Shaping inequalities or building social bonds? Ceremonial economy under and after socialism in Central Asia (1960-2020), (with the participation of Prof Silvia Serrano)

Project summary

This collective interdisciplinary project deals with life-cycle ceremonies and festive sociability spending; a growing phenomenon among Central Asian populations (in Kazakhstan, Kyrgyzstan, Uzbekistan and Tajikistan) that has taken ostentatious dimensions between the end of the 1960s and this day. These practices have taken on such proportion that they drove the States to legislate to mitigate their nefarious effect on the national economic development and the individual household budgets. This project proposes to study the extent of this phenomenon under a dual perspective.

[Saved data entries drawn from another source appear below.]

Estimates, from a fitted model

# ML-estimated elastic stiffness constant C11 [GPa]; ML-estimated incompressibility [GPa]; ML-estimated atomic volume [Å³ per atom]; ML-estimated Debye θ [K]; ML-estimated melting point T_m [K]
MgTmF5: 160 83 12.8 410 1314
TiB12: 446 229 7.5 1100 2200
Li0.95As0.05: 17.2 13.8 20 320 500
Ni0.15Co0.85: 287 187 11.1 450 1663
CaMgPd: 84 55 22 260 1054
Gd5Ti4B3O20: 278 163 11.5 500 1835
SrRuF6: 72 49.6 13.1 310 927
Ni4C: 294 211 9.9 390 1427
Mo2N6O2PtSr6: 134 81 17.5 310 1684
CaTmBr3O7: 75 41.1 15.7 250 853
Ba3Gd3TaN6O25: 77 53 13.5 290 1144
Sr0.94Ba0.06VO2.93: 294 181 11.5 580 2252
Fe7Al0.8Si1.2 [P-3m1]: 236 151 11.7 450 1553
Zn0.7252Mn0.0148Fe0.18Mg0.08Al1.99O4: 290 211 9.6 750 2014
Cs2KSbCl6 [Fm-3m]: 31.1 15.7 34 160 841
Rb3NaCr2O8: 56 30.7 17.3 270 1061
YPd: 126 92 22 240 1695
Ga0.95Al0.05: 89 61 19.0 290 399
molybdenum monocarbide: 618 351 10.3 760 2913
Values estimated by a neural network (not calculations)

According to ML-DFT (r2SCAN), KBiCr2O8 (I-4, No. 82) (300 K) has an ω at 50% κph accumulation of 57.8 cm^-1.
At the ML-DFT (r2SCAN) level, Nd3(TeO6)(BO3) (P63) (at 300 K) shows an ω at 50% κph accumulation of 51.3 cm^-1.
According to ML-DFT (r2SCAN), Ag3Bi4Mo3W2AuO23 (I-42m, No. 121) (300 K) has an ω at 50% κph accumulation of 40.2 cm^-1.
At the ML-r2SCAN+rVV10 level, RbLaPo2 (R-3m) (at 300 K) shows an ω at 50% κph accumulation of 35.7 cm^-1.
According to ML-r2SCAN+rVV10, Ba5OS4 (Immm, No. 71) (300 K) has an ω at 50% κph accumulation of 35.1 cm^-1.
At the ML-DFT (r2SCAN) level, K6SbMo2PO14 (P2_1, No. 4) (300 K) shows an ω at 50% κph accumulation of 34.2 cm^-1.
At the ML-DFT (r2SCAN) level, HfAl3Pb2F21 (Cmmm, No. 65) (300 K) shows an ω at 50% κph accumulation of 51.2 cm^-1.
At the ML-r2SCAN+rVV10 level, MgInAsSe (P-42m) (at 300 K) shows an ω at 50% κph accumulation of 40.5 cm^-1.
According to ML-DFT (r2SCAN), Os2OCl8 (C2/m) (at 300 K) has an ω at 50% κph accumulation of 34.4 cm^-1.
According to ML-DFT (r2SCAN), Ni2Br3ClO12 (Pmmm, No. 47) (300 K) has an ω at 50% κph accumulation of 46.1 cm^-1.
According to ML-DFT (r2SCAN), NaYMgWO6 (Pmn2_1, No. 31) (300 K) has an ω at 50% κph accumulation of 56.6 cm^-1.
According to ML-DFT (r2SCAN), Ca3Al2N4 (C2/c) (at 300 K) has an ω at 50% κph accumulation of 79.0 cm^-1.
According to ML-DFT (r2SCAN), SrBi2O4 (Pbam, No. 55) (300 K) has an ω at 50% κph accumulation of 38.3 cm^-1.
According to ML-DFT (r2SCAN), CuFeCr4Se4Te4 (F-43m, No. 216) (300 K) has an ω at 50% κph accumulation of 35.8 cm^-1.
At the ML-r2SCAN+rVV10 level, ZnHgCd2Se4 (C2, No. 5) (300 K) shows an ω at 50% κph accumulation of 23.8 cm^-1.
At the ML-DFT (r2SCAN) level, CdZnO2 (Pna2_1, No. 33) (300 K) shows an ω at 50% κph accumulation of 48.0 cm^-1.
According to ML-r2SCAN+U, Li3Co5Ge6O20 (P1, No. 1) (300 K) has an ω at 50% κph accumulation of 65.2 cm^-1.
At the ML-r2SCAN+rVV10 level, ErBr3 (C2/m, No. 12) (300 K) shows an ω at 50% κph accumulation of 23.5 cm^-1.
At the ML-r2SCAN+U level, Sr4MnTiO8 (P2_1/m, No. 11) (300 K) shows an ω at 50% κph accumulation of 67.2 cm^-1.
According to ML-r2SCAN+rVV10, LuCoBi2Cl12 (R3, No. 146) (300 K) has an ω at 50% κph accumulation of 21.3 cm^-1.
At the ML-r2SCAN+rVV10 level, Cs3AsSeS3 (R3c, No. 161) (300 K) shows an ω at 50% κph accumulation of 19.2 cm^-1.
At the ML-r2SCAN+rVV10 level, MgPO2S (C2/c, No. 15) (300 K) shows an ω at 50% κph accumulation of 74.8 cm^-1.
At the ML-r2SCAN+rVV10 level, Pb2AlAuTe2S3 (P1, No. 1) (300 K) shows an ω at 50% κph accumulation of 23.3 cm^-1.
According to ML-DFT (r2SCAN), CaMg5P4 (P-3m1, No. 164) (300 K) has an ω at 50% κph accumulation of 90 cm^-1.
At the ML-DFT (r2SCAN) level, Hf3ZrAs4O18 (Cmce, No. 64) (300 K) shows an ω at 50% κph accumulation of 56.2 cm^-1.
At the ML-DFT (r2SCAN) level, MnIn2Se3S (P1, No. 1) (300 K) shows an ω at 50% κph accumulation of 31.2 cm^-1.
At the ML-r2SCAN+U level, CrV(P2O7)2 (P1, No. 1) (300 K) shows an ω at 50% κph accumulation of 67.8 cm^-1.
According to ML-r2SCAN+rVV10, Sr5Bi3F (I4/mcm, No. 140) (300 K) has an ω at 50% κph accumulation of 30.6 cm^-1.
According to ML-DFT (r2SCAN), Dy2MgS4 (I4/mmm) (at 300 K) has an ω at 50% κph accumulation of 44.4 cm^-1.
At the ML-DFT (r2SCAN) level, PrGd4YCl2O8 (C2/c) (at 300 K) shows an ω at 50% κph accumulation of 47.4 cm^-1.
According to ML-DFT (r2SCAN), KAgZrSeO2 (P2_1/m, No. 11) (300 K) has an ω at 50% κph accumulation of 46.1 cm^-1.
According to ML-r2SCAN+rVV10, Ge5OSe4 (C2, No. 5) (300 K) has an ω at 50% κph accumulation of 33.3 cm^-1.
| compound | symmetry | system | method | remark | formation energy with Fermi level in mid gap [eV] |
|---|---|---|---|---|---|
| In<sub>7</sub>GaSe<sub>8</sub> | #160 | interstitial Se (Se<sub>i</sub>), in the growth that favours it most | ML-r2SCAN+rVV10 with HSE06 band edges | further charges may be stable | 1.30 |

Within ML-HSE06 + SOC, InAs/In0.8125Al0.1875As0.6875Sb0.3125 on AlAs0.1875Sb0.8125(001) (remark: this method failed a lab check) is found to have a VBO (InAs relative to In0.8125Al0.1875As0.6875Sb0.3125) of -0.25 eV. In0.125Ga0.875P/GaP on GaP(001) was studied in ML-HSE06 + SOC (remark: this method failed a lab check), where its VBO (In0.125Ga0.875P relative to GaP) equals 0.07 eV. Al0.625Ga0.375As0.25Sb0.75/In0.3125Al0.6875As0.9375P0.0625, (001) orientation, at the in-plane lattice constant of InP was studied in ML-HSE06 + SOC (remark: this method failed a lab check), where its VBO (Al0.625Ga0.375As0.25Sb0.75 relative to In0.3125Al0.6875As0.9375P0.0625) equals 0.73 eV. Within ML-HSE06 + SOC, In0.875Ga0.125As0.625P0.375/AlxGa1−xP (x = 0.375), (001) orientation, at the in-plane lattice constant of InP (remark: this method failed a lab check) is found to have a VBO (In0.875Ga0.125As0.625P0.375 relative to Al0.375Ga0.625P) of 0.16 eV. InxAl1−xAs (x = 0.25)/In0.125Al0.875As0.75P0.25, (001) orientation, at the in-plane lattice constant of GaAs was studied in ML-HSE06 + SOC (remark: this method failed a lab check), where its VBO (In0.25Al0.75As relative to In0.125Al0.875As0.75P0.25) equals 0.25 eV. Within ML-HSE06 + SOC, In0.25Al0.1875Ga0.5625As/AlxGa1−xAs (x = 0.5), (110) orientation, at the in-plane lattice constant of GaAs (remark: this method failed a lab check) is found to have a VBO (In0.25Al0.1875Ga0.5625As relative to Al0.5Ga0.5As) of 0.31 eV. Within ML-HSE06 + SOC, In0.3125Al0.6875As/CdS0.25Se0.75 on InAs(110) (remark: this method failed a lab check) is found to have a VBO (In0.3125Al0.6875As relative to CdS0.25Se0.75) of 0.83 eV. Zn0.1875Mg0.8125S0.1875Se0.8125/AlAs0.75P0.25 on Ge(110) was studied in ML-HSE06 + SOC (remark: this method failed a lab check), where its VBO (Zn0.1875Mg0.8125S0.1875Se0.8125 relative to AlAs0.75P0.25) equals -1.27 eV. Within ML-HSE06 + SOC, In0.625Al0.25Ga0.125P/In0.5Al0.5As0.4375P0.5625 on GaAs(110) (remark: this method failed a lab check) is found to have a VBO (In0.625Al0.25Ga0.125P relative to In0.5Al0.5As0.4375P0.5625) of -0.13 eV. InxGa1−xAs (x = 0.75)/HgTe, (001) orientation, at the in-plane lattice constant of ZnTe was studied in ML-HSE06 + SOC (remark: this method failed a lab check), where its VBO (In0.75Ga0.25As relative to HgTe) equals -0.54 eV. Mg0.125Zn0.875O/In0.0625Al0.9375N on Al0.6875Ga0.3125N(0001) was studied in ML-HSE06 + SOC (remark: this method failed a lab check), where its VBO (Mg0.125Zn0.875O relative to In0.0625Al0.9375N) equals 0.65 eV. Within ML-HSE06 + SOC, InxGa1−xAs (x = 0.4375)/Al0.125Ga0.875As0.1875Sb0.8125, (001) orientation, at the in-plane lattice constant of GaAs (remark: this method failed a lab check) is found to have a VBO (In0.4375Ga0.5625As relative to Al0.125Ga0.875As0.1875Sb0.8125) of -0.76 eV.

Our aim is to apprehend ceremonial economy and its inflationary nature as one of the engines behind the reconfiguration of social bonds in Central Asian societies through its capacity to generate group cohesion. It will also analyse how one-upmanship and social injunctions to spend more contribute to create social differentiation and, in fine, uphold hierarchies and forms of solidarities that reinforce statutory, economic and even political inequalities. A key parameter in the analysis of these transformations is the transition from a Soviet system based on restricted or discretionary access to consumer goods to a neoliberal market economy and consumerism. This research aims at shedding light on the rationales behind ceremonial economy in order to proffer a comparison to the inflationist forms it takes in many other societies over the world, such as China, Vietnam, Senegal, etc. It will help impart expertise of remarkably valuable use on these matters to public institutions, civil society and non-governmental organizations.

Project dates

2019-2023

Partnerships

Project coordinated by Isabelle Ohayon.
Centre d’étude des mondes russe, caucasien et centre-européen, CNRS/EHESS, Centre Emile Durkheim, Bordeaux Institute of Political Science/CNRS

Funding

External funding : ANR -Agence nationale de la recherche –French National Research Agency-.